_ASSIGNED TASK_. Without omitting anything, write out the listing below precisely.

_AVAILABLE DATA_.
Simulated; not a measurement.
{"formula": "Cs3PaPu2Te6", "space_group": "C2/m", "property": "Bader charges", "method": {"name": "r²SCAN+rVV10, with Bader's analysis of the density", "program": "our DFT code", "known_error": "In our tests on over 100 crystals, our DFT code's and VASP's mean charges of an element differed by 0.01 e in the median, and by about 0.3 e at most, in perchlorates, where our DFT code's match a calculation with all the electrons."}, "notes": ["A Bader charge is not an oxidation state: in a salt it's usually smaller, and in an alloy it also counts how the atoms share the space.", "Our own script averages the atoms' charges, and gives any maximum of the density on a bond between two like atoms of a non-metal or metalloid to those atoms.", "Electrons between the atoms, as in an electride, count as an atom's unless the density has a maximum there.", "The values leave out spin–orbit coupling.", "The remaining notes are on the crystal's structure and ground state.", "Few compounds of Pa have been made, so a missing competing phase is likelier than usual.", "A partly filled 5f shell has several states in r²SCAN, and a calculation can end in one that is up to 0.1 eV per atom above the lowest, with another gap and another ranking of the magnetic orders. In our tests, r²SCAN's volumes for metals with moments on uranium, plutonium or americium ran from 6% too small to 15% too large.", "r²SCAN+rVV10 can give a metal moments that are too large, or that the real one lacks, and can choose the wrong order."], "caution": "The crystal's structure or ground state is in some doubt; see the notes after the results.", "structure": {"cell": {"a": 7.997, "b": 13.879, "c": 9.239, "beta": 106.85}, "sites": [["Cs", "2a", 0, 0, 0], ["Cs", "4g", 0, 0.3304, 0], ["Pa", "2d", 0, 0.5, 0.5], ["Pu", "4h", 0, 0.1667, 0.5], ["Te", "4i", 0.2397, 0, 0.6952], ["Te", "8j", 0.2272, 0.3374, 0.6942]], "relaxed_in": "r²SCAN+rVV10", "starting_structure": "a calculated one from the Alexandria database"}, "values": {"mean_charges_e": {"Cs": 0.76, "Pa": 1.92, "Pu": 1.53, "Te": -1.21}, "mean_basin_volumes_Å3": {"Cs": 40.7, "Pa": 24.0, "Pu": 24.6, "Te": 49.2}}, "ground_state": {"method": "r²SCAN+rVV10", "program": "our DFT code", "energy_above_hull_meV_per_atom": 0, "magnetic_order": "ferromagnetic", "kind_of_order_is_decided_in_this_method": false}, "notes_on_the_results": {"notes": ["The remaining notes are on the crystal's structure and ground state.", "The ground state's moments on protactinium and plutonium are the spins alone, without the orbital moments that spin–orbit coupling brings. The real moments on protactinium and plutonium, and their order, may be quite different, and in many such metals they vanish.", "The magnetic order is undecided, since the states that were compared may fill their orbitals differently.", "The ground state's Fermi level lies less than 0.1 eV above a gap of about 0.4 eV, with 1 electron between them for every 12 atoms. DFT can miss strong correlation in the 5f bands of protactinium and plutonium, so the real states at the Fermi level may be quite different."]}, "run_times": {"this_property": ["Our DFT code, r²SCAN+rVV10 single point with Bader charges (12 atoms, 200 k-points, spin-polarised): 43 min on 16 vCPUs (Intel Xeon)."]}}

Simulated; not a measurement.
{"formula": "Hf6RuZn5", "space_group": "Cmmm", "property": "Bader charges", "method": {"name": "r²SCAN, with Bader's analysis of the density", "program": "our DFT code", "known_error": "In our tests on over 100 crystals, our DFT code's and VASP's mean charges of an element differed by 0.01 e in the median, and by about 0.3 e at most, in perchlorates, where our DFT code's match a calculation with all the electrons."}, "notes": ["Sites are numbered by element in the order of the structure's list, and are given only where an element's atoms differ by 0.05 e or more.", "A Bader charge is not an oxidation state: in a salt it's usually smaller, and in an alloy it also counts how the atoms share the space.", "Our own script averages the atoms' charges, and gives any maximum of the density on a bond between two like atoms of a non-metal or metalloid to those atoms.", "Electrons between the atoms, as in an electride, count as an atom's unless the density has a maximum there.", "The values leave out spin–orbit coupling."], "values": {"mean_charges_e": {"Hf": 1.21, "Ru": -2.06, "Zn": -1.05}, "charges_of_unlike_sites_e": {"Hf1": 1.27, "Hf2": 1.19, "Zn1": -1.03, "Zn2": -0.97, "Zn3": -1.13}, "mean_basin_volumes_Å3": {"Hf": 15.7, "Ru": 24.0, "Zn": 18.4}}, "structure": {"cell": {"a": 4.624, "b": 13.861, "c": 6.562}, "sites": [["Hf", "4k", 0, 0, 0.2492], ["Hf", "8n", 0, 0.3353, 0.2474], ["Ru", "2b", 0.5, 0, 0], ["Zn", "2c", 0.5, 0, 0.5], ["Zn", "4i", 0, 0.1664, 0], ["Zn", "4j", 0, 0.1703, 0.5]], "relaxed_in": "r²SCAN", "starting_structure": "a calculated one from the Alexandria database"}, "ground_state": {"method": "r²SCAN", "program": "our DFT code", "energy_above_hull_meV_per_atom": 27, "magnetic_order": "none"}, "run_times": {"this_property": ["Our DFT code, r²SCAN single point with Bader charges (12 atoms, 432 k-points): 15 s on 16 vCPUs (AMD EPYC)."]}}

_YOUR RESPONSE_.
Simulated; not a measurement.
{"formula": "Cs3PaPu2Te6", "space_group": "C2/m", "property": "Bader charges", "method": {"name": "r²SCAN+rVV10, with Bader's analysis of the density", "program": "our DFT code", "known_error": "In our tests on over 100 crystals, our DFT code's and VASP's mean charges of an element differed by 0.01 e in the median, and by about 0.3 e at most, in perchlorates, where our DFT code's match a calculation with all the electrons."}, "notes": ["A Bader charge is not an oxidation state: in a salt it's usually smaller, and in an alloy it also counts how the atoms share the space.", "Our own script averages the atoms' charges, and gives any maximum of the density on a bond between two like atoms of a non-metal or metalloid to those atoms.", "Electrons between the atoms, as in an electride, count as an atom's unless the density has a maximum there.", "The values leave out spin–orbit coupling.", "The remaining notes are on the crystal's structure and ground state.", "Few compounds of Pa have been made, so a missing competing phase is likelier than usual.", "A partly filled 5f shell has several states in r²SCAN, and a calculation can end in one that is up to 0.1 eV per atom above the lowest, with another gap and another ranking of the magnetic orders. In our tests, r²SCAN's volumes for metals with moments on uranium, plutonium or americium ran from 6% too small to 15% too large.", "r²SCAN+rVV10 can give a metal moments that are too large, or that the real one lacks, and can choose the wrong order."], "caution": "The crystal's structure or ground state is in some doubt; see the notes after the results.", "structure": {"cell": {"a": 7.997, "b": 13.879, "c": 9.239, "beta": 106.85}, "sites": [["Cs", "2a", 0, 0, 0], ["Cs", "4g", 0, 0.3304, 0], ["Pa", "2d", 0, 0.5, 0.5], ["Pu", "4h", 0, 0.1667, 0.5], ["Te", "4i", 0.2397, 0, 0.6952], ["Te", "8j", 0.2272, 0.3374, 0.6942]], "relaxed_in": "r²SCAN+rVV10", "starting_structure": "a calculated one from the Alexandria database"}, "values": {"mean_charges_e": {"Cs": 0.76, "Pa": 1.92, "Pu": 1.53, "Te": -1.21}, "mean_basin_volumes_Å3": {"Cs": 40.7, "Pa": 24.0, "Pu": 24.6, "Te": 49.2}}, "ground_state": {"method": "r²SCAN+rVV10", "program": "our DFT code", "energy_above_hull_meV_per_atom": 0, "magnetic_order": "ferromagnetic", "kind_of_order_is_decided_in_this_method": false}, "notes_on_the_results": {"notes": ["The remaining notes are on the crystal's structure and ground state.", "The ground state's moments on protactinium and plutonium are the spins alone, without the orbital moments that spin–orbit coupling brings. The real moments on protactinium and plutonium, and their order, may be quite different, and in many such metals they vanish.", "The magnetic order is undecided, since the states that were compared may fill their orbitals differently.", "The ground state's Fermi level lies less than 0.1 eV above a gap of about 0.4 eV, with 1 electron between them for every 12 atoms. DFT can miss strong correlation in the 5f bands of protactinium and plutonium, so the real states at the Fermi level may be quite different."]}, "run_times": {"this_property": ["Our DFT code, r²SCAN+rVV10 single point with Bader charges (12 atoms, 200 k-points, spin-polarised): 43 min on 16 vCPUs (Intel Xeon)."]}}

Simulated; not a measurement.
{"formula": "Hf6RuZn5", "space_group": "Cmmm", "property": "Bader charges", "method": {"name": "r²SCAN, with Bader's analysis of the density", "program": "our DFT code", "known_error": "In our tests on over 100 crystals, our DFT code's and VASP's mean charges of an element differed by 0.01 e in the median, and by about 0.3 e at most, in perchlorates, where our DFT code's match a calculation with all the electrons."}, "notes": ["Sites are numbered by element in the order of the structure's list, and are given only where an element's atoms differ by 0.05 e or more.", "A Bader charge is not an oxidation state: in a salt it's usually smaller, and in an alloy it also counts how the atoms share the space.", "Our own script averages the atoms' charges, and gives any maximum of the density on a bond between two like atoms of a non-metal or metalloid to those atoms.", "Electrons between the atoms, as in an electride, count as an atom's unless the density has a maximum there.", "The values leave out spin–orbit coupling."], "values": {"mean_charges_e": {"Hf": 1.21, "Ru": -2.06, "Zn": -1.05}, "charges_of_unlike_sites_e": {"Hf1": 1.27, "Hf2": 1.19, "Zn1": -1.03, "Zn2": -0.97, "Zn3": -1.13}, "mean_basin_volumes_Å3": {"Hf": 15.7, "Ru": 24.0, "Zn": 18.4}}, "structure": {"cell": {"a": 4.624, "b": 13.861, "c": 6.562}, "sites": [["Hf", "4k", 0, 0, 0.2492], ["Hf", "8n", 0, 0.3353, 0.2474], ["Ru", "2b", 0.5, 0, 0], ["Zn", "2c", 0.5, 0, 0.5], ["Zn", "4i", 0, 0.1664, 0], ["Zn", "4j", 0, 0.1703, 0.5]], "relaxed_in": "r²SCAN", "starting_structure": "a calculated one from the Alexandria database"}, "ground_state": {"method": "r²SCAN", "program": "our DFT code", "energy_above_hull_meV_per_atom": 27, "magnetic_order": "none"}, "run_times": {"this_property": ["Our DFT code, r²SCAN single point with Bader charges (12 atoms, 432 k-points): 15 s on 16 vCPUs (AMD EPYC)."]}}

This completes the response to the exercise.